Pubdate: Fri, 06 Mar 2015
Source: Regina Leader-Post (CN SN)
Copyright: 2015 The Leader-Post Ltd.
Contact: http://www.leaderpost.com/opinion/letters/letters-to-the-editor.html
Website: http://www.leaderpost.com/
Details: http://www.mapinc.org/media/361
Author: Barb Pacholik
Page: A1
Bookmark: http://www.mapinc.org/af.htm (Asset Forfeiture)

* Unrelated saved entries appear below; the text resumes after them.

Calculated properties

formula & space group & case & theory & remark & result \\
\hline
TiWCN & R3m & on the lattice of TiNbCN & PBE & - & DOS near E$_{F}$ (about ±0.2 eV) 0.350 states/eV per atom; average electron speed at the Fermi level 5.903 10⁵ m/s \\
tetragonal ordered CdHf$_{0.5}$Zr$_{0.5}$O$_{3}$ & P4/mmm, No. 123 & - & PBE & doubtful & DOS near E$_{F}$ (about ±0.2 eV) 0.076 states/eV per atom \\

formula & case & method & substitution energy E_sub [eV] \\
\hline
AlB2-type B₂Mg & Ta_Mg, 1 in 18 & r²SCAN+SOC & -1.90 \\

First-principles data

* SrZnC2O6 (space group R-3): r2SCAN+D3(BJ)-ATM εs 11.7
* Sc3AlO6 (space group Cmc21): PBEsol εs 17.0
* CaMg2S3 (space group P-3m1): N12 εs 14.9
* ordered CdS0.5Te0.25Se0.25 (space group I-4): PBEsol (remark: doubtful) εs 11.2
* lanthanum disilicate (space group P43212): PBEsol εs 12.2
* antifluorite Li2S (space group Fm-3m): PBEsol εs 7.4
* TlHgGaF6 (space group P312): PBEsol εs 9.8
* ordered Sn0.5Si0.25Ge0.25O2 (space group C2): PBEsol εs 6.1
* LuBiO4 (space group P21/c): PBEsol (remark: doubtful) εs 25.4
* Zn2Ge2P3Sb (space group C2): PBEsol (remark: doubtful) εs 16.6
* YAlNb2O8 (space group C2): PBEsol εs 30.9
* aluminum monoxycarbide (space group I-42d): PBEsol εs 11.5
* Sn2SO3 (space group R-3m): PBEsol εs 9.2
* Pb3ZnSTe3 (space group Amm2): PBEsol (remark: doubtful) εs 43.2
* AgInGeO4 (space group I-4): PBEsol (remark: doubtful) εs 9.6
* Al3AsP2 (space group Cc): PBEsol εs 10.9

TRUCK FIGHT A TRAIL-BLAZER

REGINA - In the world of drug deals, this one, made on a street 
corner in Regina's inner city, was small - $60 for two prescription 
pills - but its impact was big.

Less Breaking Bad and more making a tad, the low level deal gave way 
to a high court ruling that helped shape a Saskatchewan law that has 
required people to forfeit more than $2 million in cash, vehicles and 
real estate.

"You want to capture those resources that are tainted by crime and 
make them unavailable for future use," explains Tammy Pryznyk, a 
Justice Ministry lawyer on the front lines of the Seizure of Criminal 
Property Act.

The law, enacted in 2009, allows the province to seek forfeiture of 
any "proceeds of unlawful activity or an instrument of unlawful 
activity" - regardless of a criminal conviction or charges laid. In 
David Mihalyko's case, the "instrument" was his 1998 Chev Blazer, 
worth about $7,500 at the time.

The truck was low on gas and Mihalyko was short on money that night 
in September 2010, when he struck a deal for two of his Oxy-Contin 
pills, prescribed for a foot injury. As a judge later determined, 
Mihalyko promptly used the cash to fuel up the Blazer. The woman who 
bought his pain meds was an undercover officer posing as a sex trade worker.

A costly mistake for Mihalyko was a lucrative one for the province.

Its forfeiture law was a little more than a year old, but no one had 
taken a run at it in the courts.

While his lawyer warned the legal bill was going to cost more than 
the truck's value, Mihalyko, using borrowed money, decided to take 
his shot at the law.

"I'm not perfect ... but I thought I didn't deserve that," he says. 
"I just thought it was very extreme."

In criminal court, Mihalyko pleaded guilty and got a nine-month 
sentence served in the community. His truck, however, remained locked up.

Mihalyko contended it fell under what he calls "an escape clause" 
that permits civil forfeiture "unless it clearly would not be in the 
interests of justice."

His lawyer, Brad Tilling, argued that taking a $7,500 truck for a $60 
dope deal should be exempt. A Queen's Bench judge agreed, but his 
decision was overturned when the provincial government appealed.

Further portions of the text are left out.